Republicans tried to recruit Carmona to challenge both Rep. Gabrielle Giffords (D) and then-Gov. Janet Napolitano (D) in 2006, but he declined. This time around, it was Obama who did the recruiting, calling Carmona in September to encourage him to run.
Carmona, who was registered as an independent until November, is unopposed on the Democratic side after former state party chairman Don Bivens dropped out of the race in March.
His likely GOP opponent is Rep. Jeff Flake, a six-term member of Congress whose strategy suggests that he will run against both Carmona and Obama.
“For Richard Carmona, having the president’s support — that’s nothing I would want to tout very loudly,” Flake said in an interview after a recent town hall meeting in Fountain Hills, a suburb about 30 miles outside Phoenix.
He added with a laugh: “I would welcome the president to come here and campaign with my opponent.”
Carmona played down his relationship with Obama, whom he first met briefly in 2005 when they both appeared on “Larry King Live” together nine days after Hurricane Katrina reached its peak.
“Here’s my thought: My focus really is about my campaign,” Carmona said. “The president has to run his campaign as he sees fit, and whatever he thinks is correct. I have to run my campaign that way.”

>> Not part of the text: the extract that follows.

Computed values

compound & space group & theory & result \\
\hline
Fe5GaAl2 & P4/mmm & PBEsol & density of states within about 0.4 eV of the Fermi energy 1.050 states/eV per atom; spin polarization around the Fermi energy -28.06 %; largest local magnetic moment (spin contribution) 2.197 Bohr magnetons; ΔE relative to the I4/mmm configuration 1.612 meV per atom \\
Ge3 Ir7 Si1 & P$\bar{6}$m2 & OFR2 & density of states within about 0.4 eV of the Fermi energy 0.547 states/eV per atom \\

Sitting on a couch in the darkened lobby of the community center after his town hall meeting, Flake discounted the attention Arizona will attract in the presidential election. The stakes for the Senate, he said, will be higher. In its 100-year history, there have been fewer senators from Arizona than presidents.
“In 100 years, we’ve only had 10 U.S. senators,” Flake said. Five of those were Democrats and five were Republicans. “They tend to serve a long time,” he added, “so we’ve got to choose carefully.”